On Fri, Oct 25, 2024 at 03:18:25PM +0200, Eric Auger wrote:
> Hi Daniel,
> 
> On 10/25/24 15:06, Daniel P. Berrangé wrote:
> > On Fri, Oct 25, 2024 at 12:17:37PM +0200, Eric Auger wrote:
> >> This new cpu model takes by default the host cpu values.
> >> However it exposes uint64 SYSREG properties for writable ID reg
> >> fields exposed by the host kernel. Properties are named
> >> SYSREG_<REG>_<FIELD> with REG and FIELD being those used
> >> in linux arch/arm64/tools/sysreg. This done by matching the
> >> writable fields retrieved from the host kernel against the
> >> generated description of sysregs.
> >>
> >> An example of invocation is:
> >> -cpu custom,SYSREG_ID_AA64ISAR0_EL1_DP=0x0
> >> which sets DP field of ID_AA64ISAR0_EL1 to 0.
> > "SYSREG_" feels kinda redundant to repeat on every single
> > feature. 
> 
> I do agree. To be honest this was mostly driven my implementation need
> for cpu model expansion. Given the high number of props which are
> getting exposed, I iterate on all props and having a prefix let me
> return only those SYSREG props. Most probably we can get rid of the
> prefix by using some generated code as well.
> >
> > Also, is this naming convention really the same one that users
> > will see when they look at /proc/cpuinfo to view features ? It
> No it is not. I do agree that the custom cpu model is very low level. It
> is very well suited to test all series turning ID regs as writable but
> this would require an extra layer that adapts /proc/cpuinfo feature
> level to this regid/field abstraction.
> 
> In /cpu/proc you will see somethink like:
>  Features    : fp asimd evtstrm aes pmull sha1 sha2 crc32 atomics fphp
> asimdhp cpuid asimdrdm lrcpc dcpop asimddp

Right, IMHO, this is the terminology that QEMU must use in user
facing APIs.

On x86 we have a conversion tables for named features to register
bits

  https://gitlab.com/qemu-project/qemu/-/blob/master/target/i386/cpu.c#L914

and libvirt does similar

  https://gitlab.com/libvirt/libvirt/-/blob/master/src/cpu_map/x86_features.xml

Yep, it is more work, but it is also much better for humans IMHO.

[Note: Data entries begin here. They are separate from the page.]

According to HSE06 + transition-state theory with a kT/h prefactor, a near-interface N-Ga3 dangling bond for Al2SiO5 on GaN(0001) (1.1 Å into the GaN from interface 2, the N face, (000-1), of GaN against Al2SiO5, total charge 0, reaction: among the atoms of N• + H2, a step that breaks N-H and forms N-H) (remark: one path at one site in one model; a more direct path may be much lower; the dangling bond's spin starts on another atom; not checked against measurements) has a log10 of the zero-point-corrected forward rate per second (at 125 °C) of 4.2, a log10 of the zero-point-corrected forward rate per second (at 400 °C) of 8.0, a log10 of the zero-point-corrected reverse rate per second (at 125 °C) of 4.2 and a log10 of the zero-point-corrected reverse rate per second (at 400 °C) of 8.0.
At the RPBE + transition-state theory with a kT/h prefactor level, an Si2=N• dangling bond near the Si3N4/polar GaN interfaces (5.2 Å into the amorphous Si3N4 from interface 1, the Ga face, (0001), of GaN against Si3N4, total charge 0, reaction: N• + H2 → N-H + H) (remark: one path at one site in one model; not checked against measurements) shows a log10 of the zero-point-corrected forward rate per second (at 125 °C) of 8.1, a log10 of the zero-point-corrected forward rate per second (at 400 °C) of 10.3, a log10 of the zero-point-corrected reverse rate per second (at 125 °C) of 6.9 and a log10 of the zero-point-corrected reverse rate per second (at 400 °C) of 9.6.
According to LC-ωPBE + transition-state theory with a kT/h prefactor, an As_2O≡Ga• centre near the interface of Al2O3 on Ga-terminated GaAs(001) (0.5 Å into the GaAs from interface 2, the lower cation-terminated (001) face of GaAs against Al2O3, total charge 0, reaction: Ga• + H2 → Ga-H + H) (remark: one path at one site in one model; the released atom ends up bonded, not free; not checked against measurements) has a log10 of the zero-point-corrected forward rate per second (at 125 °C) of 6.1, a log10 of the zero-point-corrected forward rate per second (at 400 °C) of 9.1, a log10 of the zero-point-corrected reverse rate per second (at 125 °C) of 1.5 and a log10 of the zero-point-corrected reverse rate per second (at 400 °C) of 6.4.
At the RPBE + transition-state theory with a kT/h prefactor level, an O vacancy near the interface of orthorhombic Hf0.5Zr0.5O2(100) on amorphous SiO2 (5.0 Å into the amorphous SiO2 from interface 1, total charge 0, reaction: Si-Si + H2O → Si-OH + H-Si) (remark: one path at one site in one model; may include a change elsewhere in the stack; the start differs between HSE06 and r2SCAN; not checked against measurements) shows a log10 of the zero-point-corrected forward rate per second (at 125 °C) of -2.2 and a log10 of the zero-point-corrected forward rate per second (at 400 °C) of 4.2.
At the HISS + transition-state theory with a kT/h prefactor level, a-Al2O3/a-InGa3Zn2O8 interface with a nearby oxygen vacancy (5.2 Å into the amorphous Al2O3 from interface 1, total charge +2, reaction: H in the O vacancy + H on a nearby anion → the vacancy + H2) (remark: one path at one site in one model; the H2 is bound to the site; the reactants have a lower arrangement; not checked against measurements) shows a log10 of the zero-point-corrected forward rate per second (at 125 °C) of -0.6 and a log10 of the zero-point-corrected forward rate per second (at 400 °C) of 5.2.
At the HISS + transition-state theory with a kT/h prefactor level, V_N near the SiO2/GaN(1-100) interface (0.5 Å into the GaN from interface 1, total charge +1, reaction: the N vacancy + H2 → 2 H on its cations) (remark: one path at one site in one model; may include a change elsewhere in the stack; the reactants have a lower arrangement; the start differs between HSE06 and r2SCAN; not checked against measurements) shows a log10 of the zero-point-corrected forward rate per second (at 125 °C) of 8.0 and a log10 of the zero-point-corrected forward rate per second (at 400 °C) of 10.2.
At the r2SCAN + transition-state theory with a kT/h prefactor level, an O vacancy near the interface of amorphous HfO2 on amorphous InGaZnO4 (0.8 Å into the amorphous InGaZnO4 from interface 1, total charge +2, reaction: H in the O vacancy + H on a nearby anion → the vacancy + H2) (remark: one path at one site in one model; not checked against measurements) shows a log10 of the zero-point-corrected forward rate per second (at 125 °C) of -3.2, a log10 of the zero-point-corrected forward rate per second (at 400 °C) of 3.6, a log10 of the zero-point-corrected reverse rate per second (at 125 °C) of 7.2 and a log10 of the zero-point-corrected reverse rate per second (at 400 °C) of 9.7.
At the HISS + transition-state theory with a kT/h prefactor level, a gallium dangling bond back-bonded to three nitrogen atoms near the interface of SiO2 on polar Al0.25Ga0.75N faces (0.6 Å into the Al0.25Ga0.75N from interface 1, the metal face, (0001), of Al0.25Ga0.75N against SiO2, total charge 0, reaction: Ga• + H2O → Ga-OH + H) (remark: one path at one site in one model; the released atom ends up bonded, not free; an end point may not be fully relaxed; may include a change elsewhere in the stack; more than one step, with one saddle converged; the reactants have a lower arrangement; no saddle lies above both ends; not checked against measurements) shows a log10 of the zero-point-corrected forward rate per second (at 125 °C) of -9.3 and a log10 of the zero-point-corrected forward rate per second (at 400 °C) of 0.0.
According to RPBE + transition-state theory with a kT/h prefactor, a-HfO2/a-InGaZn4O7 interface with a nearby oxygen vacancy (0.2 Å into the amorphous HfO2 from interface 1, total charge 0, reaction: the O vacancy + H2 → 2 H on its cations) (remark: one path at one site in one model; more than one step, with one saddle converged; not checked against measurements) has a log10 of the zero-point-corrected forward rate per second (at 125 °C) of 9.5, a log10 of the zero-point-corrected forward rate per second (at 400 °C) of 11.1, a log10 of the zero-point-corrected reverse rate per second (at 125 °C) of -6.7 and a log10 of the zero-point-corrected reverse rate per second (at 400 °C) of 1.6.
At the RPBE + transition-state theory with a kT/h prefactor level, V_O near the a-HfO2/a-SiO2 interface, model 2 (1.2 Å into the amorphous SiO2 from interface 1, total charge 0, reaction: Si-Si + a free H atom → Si• + H-Si, or a bridge of H) (remark: one path at one site in one model; not checked against measurements) shows a log10 of the zero-point-corrected forward rate per second (at 125 °C) of 10.8, a log10 of the zero-point-corrected forward rate per second (at 400 °C) of 11.9, a log10 of the zero-point-corrected reverse rate per second (at 125 °C) of 7.0 and a log10 of the zero-point-corrected reverse rate per second (at 400 °C) of 9.6.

> > feels pretty low level to me ?  Naming after the registers &
> > fields, would be like configuring x86 CPU features by asking
> > for "SYSREG_EAX_1_ECX_20" instead of saying "vmx" which is the
> > human friendly name.
> agreed.

> >> At the moment, the custom model does not support legacy options
> >> of the host cpu model. We need to understand what we do with those
> >> latter (SVE, ...). This means that related KVM ioctl are
> >> not called yet.
> > It will be pretty painful to have to use different feature
> > terminology for different CPU models. Everything in libvirt
> > assuming feature terminology varies per-arch, not per-CPU
> > model.
> Actually as far as I understand those regids/fields would fit all kind
> of aarch64 Cortex-A CPUs. So they wouldn't vary per-CPU (I mean their
> terminology. Their availability will).

What I mean is can we define  named models for various different
vendor's Cortex-A silicon and just use that without needing to
toggle features, except in rare cases.